The potential fire scenarios in Storage Tanks are as follows:
• Wheel gasket fire;
• Fire caused by liquid spillage on the roof;
• All surface fire;
• dyke fire (pool fire);
• Pontoon eruption;
• Boil-over;
• Jet fire (for example, due to rupture of pipes in a seismic event).
The most severe of the potential fire scenarios are all surface fire(3) and boil-over (4).
Tank fires often have a knock-on effect, causing one type to lead to another. E.g . Relatively small fires that start on the roof can lead to an entire surface fire in a tank. If all surface fire is not extinguished, it can also lead to more severe fire scenarios such as boil-over in the same tank and/or all surface fire in nearby tanks.
All Surface Fire
All surface fires are caused by the spread of smaller fires. Damage to tanks can occur when the flames of an external fire directly reach the tank wall or tank roof, or by evaporation of light components inside the tank due to high heat.
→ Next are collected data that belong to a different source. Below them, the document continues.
Simulation summary

According to PET-OMat-S (machine-learned potential), a nanosheet of VSn2PtS8 (-1.6% biaxial strain in its plane) has an energy relative to the unstrained cell of 5.123 meV/atom and a mean in-plane stress, positive in tension of -1.413 N/m.
According to PET-OMAD-S (machine-learned potential), Ge3C [P3m1] (-1.2% biaxial strain in the (10-10) plane) has an energy relative to the unstrained cell of 3.013 meV/atom and a mean in-plane stress, positive in tension of -2.482 GPa.
According to PBEsol, alpha-lithium aluminium oxide [R-3m] (-1.5% uniaxial strain along [0001], other dimensions held) has an energy relative to the unstrained cell of 1.362 meV/atom and a uniaxial stress, positive in tension of -3.717 GPa.
At the PBE level, RbYS2 [R-3m] (+2% biaxial strain in the (11-20) plane) shows an energy relative to the unstrained cell of 5.784 meV/atom and a mean in-plane stress, positive in tension of 1.683 GPa.
According to MACE-MPA-0 (machine-learned potential), barium ferroniobate [P4/mmm] (+1.5% biaxial strain in the (001) plane, other dimensions held) has an energy relative to the unstrained cell of 6.474 meV/atom and a mean in-plane stress, positive in tension of 4.765 GPa.
According to PBE, ScTaS2 [P-3m1] (+1.5% biaxial strain in the (11-20) plane) has an energy relative to the unstrained cell of 5.057 meV/atom and a mean in-plane stress, positive in tension of 3.554 GPa.
According to non-SCC DFTB (tight binding), stishovite (silicon(IV) oxide) [P4_2/mnm] (+2.4% uniaxial strain along [110]) has an energy relative to the unstrained cell of 7.910 meV/atom and a uniaxial stress, positive in tension of 13.68 GPa.
At the r2SCAN level, MgCdZn4O6 [Cm] (+1.8% shear strain between [001] and [010]) shows an energy relative to the unstrained cell of 0.444 meV/atom and a shear stress of 0.638 GPa.
According to LDA, CdHgAsI [R3m] (-3% biaxial strain in the (0001) plane) has an energy relative to the unstrained cell of 21.58 meV/atom and a mean in-plane stress, positive in tension of -3.812 GPa.
According to r2SCAN, AlCu [P4/mmm] (+2.25% biaxial strain in the (001) plane, other dimensions held) (remark: doubtful) has an energy relative to the unstrained cell of 11.57 meV/atom.
At the MACE-MPA-0+D3(BJ) (machine-learned potential) level, copper difluoride [Pbca] (+1% uniaxial strain along [100]) shows an energy relative to the unstrained cell of 0.216 meV/atom and a uniaxial stress, positive in tension of 0.600 GPa.
According to vdW-DF-C09, GaAl2B3N6 [Cm] (+1.5% uniaxial strain along [010], other dimensions held) has an energy relative to the unstrained cell of 3.904 meV/atom and a uniaxial stress, positive in tension of 9.139 GPa.
According to PET-OMAD-S+D3(BJ) (machine-learned potential), W2Mo2S7Te [P3m1] (+1.5% biaxial strain in the (0001) plane) has an energy relative to the unstrained cell of 6.626 meV/atom and a mean in-plane stress, positive in tension of 4.067 GPa.
According to Stillinger-Weber (force field), Cd4ZnTe5 [Cm] (-1% biaxial strain in the (001) plane) has an energy relative to the unstrained cell of 1.507 meV/atom and a mean in-plane stress, positive in tension of -0.744 GPa.
At the PET-OMat-S+D3(BJ) (machine-learned potential) level, MoSeTe [P3m1] (-1.5% biaxial strain in the (0001) plane) shows an energy relative to the unstrained cell of 5.828 meV/atom and a mean in-plane stress, positive in tension of -2.941 GPa.
At the PET-OMAD-S (machine-learned potential) level, Hf3ZrN2 [Amm2] (-1% biaxial strain in the (001) plane) shows an energy relative to the unstrained cell of 3.885 meV/atom and a mean in-plane stress, positive in tension of -4.151 GPa.
According to PET-OMat-S (machine-learned potential), Fe3Ni2 [P4/mmm] (-2% biaxial strain in the (001) plane) has an energy relative to the unstrained cell of 6.970 meV/atom and a mean in-plane stress, positive in tension of -5.055 GPa.
At the PET-OMAD-S (machine-learned potential) level, a nanosheet of GeSnS2Se2 (-2.4% biaxial strain in its plane) shows an energy relative to the unstrained cell of 13.34 meV/atom and a mean in-plane stress, positive in tension of -2.474 N/m.
According to Stillinger-Weber (force field), wurtzite zinc monoselenide (-2% biaxial strain in the (0001) plane) has an energy relative to the unstrained cell of 6.404 meV/atom and a mean in-plane stress, positive in tension of -2.340 GPa.
According to PBEsol, a nanosheet of Mn2AsPS6 (+1.5% biaxial strain in its plane) (remark: doubtful) has an energy relative to the unstrained cell of 3.839 meV/atom and a mean in-plane stress, positive in tension of 1.523 N/m.
At the PBEsol level, Pb3STe2 [I4/mmm] (-1.2% uniaxial strain along [001]) shows an energy relative to the unstrained cell of 1.901 meV/atom and a uniaxial stress, positive in tension of -1.650 GPa.
At the PET-MAD-S 1.6 (machine-learned potential) level, AuGaTe2 [P3m1] (+2% biaxial strain in the (0001) plane, other dimensions held) shows an energy relative to the unstrained cell of 9.130 meV/atom and a mean in-plane stress, positive in tension of 2.297 GPa.
According to PBE, MgZn4O5 [R3m] (-1.5% biaxial strain in the (0001) plane) has an energy relative to the unstrained cell of 4.828 meV/atom and a mean in-plane stress, positive in tension of -3.621 GPa.
At the GFN1-xTB (tight binding) level, GeSi3 [Pmn2_1] (+3% biaxial strain in the (010) plane, other dimensions held) shows an energy relative to the unstrained cell of 21.82 meV/atom and a mean in-plane stress, positive in tension of 4.659 GPa.
According to MACE-MPA-0 (machine-learned potential), RhIr3O8 [Cmmm] (+3.38% shear strain between [001] and [010]) has an energy relative to the unstrained cell of 3.740 meV/atom and a shear stress of 3.200 GPa.
At the rigid-ion Morse (force field) level, SnGe3O8 [Pmmm] (-3% biaxial strain in the (001) plane) shows an energy relative to the unstrained cell of 40.15 meV/atom and a mean in-plane stress, positive in tension of -22.68 GPa.
According to GFN1-xTB (tight binding), SiGe [R-3m] (+1% uniaxial strain along [11-20]) has an energy relative to the unstrained cell of 0.712 meV/atom and a uniaxial stress, positive in tension of 1.002 GPa.
At the PET-OMat-S (machine-learned potential) level, copper disulphide [Pa-3] (-3% uniaxial strain along [111], other dimensions held) shows an energy relative to the unstrained cell of 6.166 meV/atom and a uniaxial stress, positive in tension of -4.027 GPa.
According to optB88-vdW, tetragonal hafnium(IV) oxide (+3% uniaxial strain along [100]) has an energy relative to the unstrained cell of 6.671 meV/atom and a uniaxial stress, positive in tension of 6.337 GPa.
According to PET-MAD-S 1.6 (machine-learned potential), CaZrRh2In10 [Pmmm] (-2.4% uniaxial strain along [001]) has an energy relative to the unstrained cell of 3.969 meV/atom and a uniaxial stress, positive in tension of -2.338 GPa.
At the PBEsol level, InAlN2 [P3m1] (-0.8% biaxial strain in the (0001) plane) shows an energy relative to the unstrained cell of 1.759 meV/atom and a mean in-plane stress, positive in tension of -2.609 GPa.
According to GFN1-xTB (tight binding), GeSi2 [Cm] (+0.75% biaxial strain in the (001) plane) has an energy relative to the unstrained cell of 1.016 meV/atom and a mean in-plane stress, positive in tension of 0.954 GPa.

The sample entire surface fire is shown in Figure 2. All surface fire causes the walls and roof of the tank to melt. Due to the fire, people around the tank may be harmed by the high thermal radian heat. Under the influence of the wind, the direction of the fire may change causing a domino effect and may affect other storage tanks nearby.
Dyke (Pool) Fire
It is a type of fire as shown in Figure 3 that occurs inside the containment area outside the tank. A pool is formed in the storage area if there is an outflow from the tank due to any leakage from a tank, rupture of connecting pipes or valves, or overfilling. After a while, the steam from the flammable liquid pool can ignite and cause a dyke (pool) fire. With the exception of lightning, ignition sources are generally associated with some form of manual activity, eg hot work during maintenance, mechanical overheating, remote ignition, etc. emerges. The schematic representation of the dyke fire is given in Figure 3.
Boil-Over Fire
Boil-over occurs in storage tank fires where the fuel is a mixed hydrocarbon with a wide boiling range, such as crude oil. When the water, which is usually at the bottom of the storage tanks, evaporates due to the heating effect of the fire, the large volume of steam that emerges violently squirts out some of the liquid inside the tank. This causes a large amount of fuel to be burned at the top of the tank, which increases the size of the fire. In fact, the boil-over is almost like an explosion, and during boiling it creates a temporary big fire, which causes damage to the surroundings from the thermal heat radiation. Boil-over is a very dangerous accident event that can cause serious injury or even fatal injury to those near the accident, especially emergency responders.
• For a boil-over fire to occur, the following conditions must exist:
• All-surface fire must involve all or part of the surface of the liquid.
• The tank should typically contain either free water or a water-in-oil emulsion at the bottom of the tank or above the sunken roof. This is not uncommon in tanks used to store crude oil. This can occur in heavy oil storage tanks.
• The liquid should contain a wide range of boiling point components such as crude oil but not benzene.
• Water or oil-in-water (wet) emulsion bases are normally found in crude oil tanks. Water may accidentally enter the tank from firefighting efforts or the product may have layers of wet emulsion. When the hot interface reaches the water or emulsion at the bottom of the tank, the water evaporates. The expansion factor from water to a sparkling vapor mixture at 400°F is approximately 1700 times the volume of water.
The effects of a boiler-over fire are largely similar to the effect of a fireball and a small amount of burning fuel being sprayed around the tank. Some of the key features of the fireball phenomenon are the liquid mass in the tank, the fractions of the liquid mass, the fireball size, the thermal radian heat flux, and the fireball duration. In the risk analysis, the impact of this fire on the surrounding tanks (potential domino effect) and the ring around the terminal facility and those working within the facilities should be investigated. In addition, the frequency and consequences of boil-over fire should be considered in terms of fatal and serious injury thresholds in humans.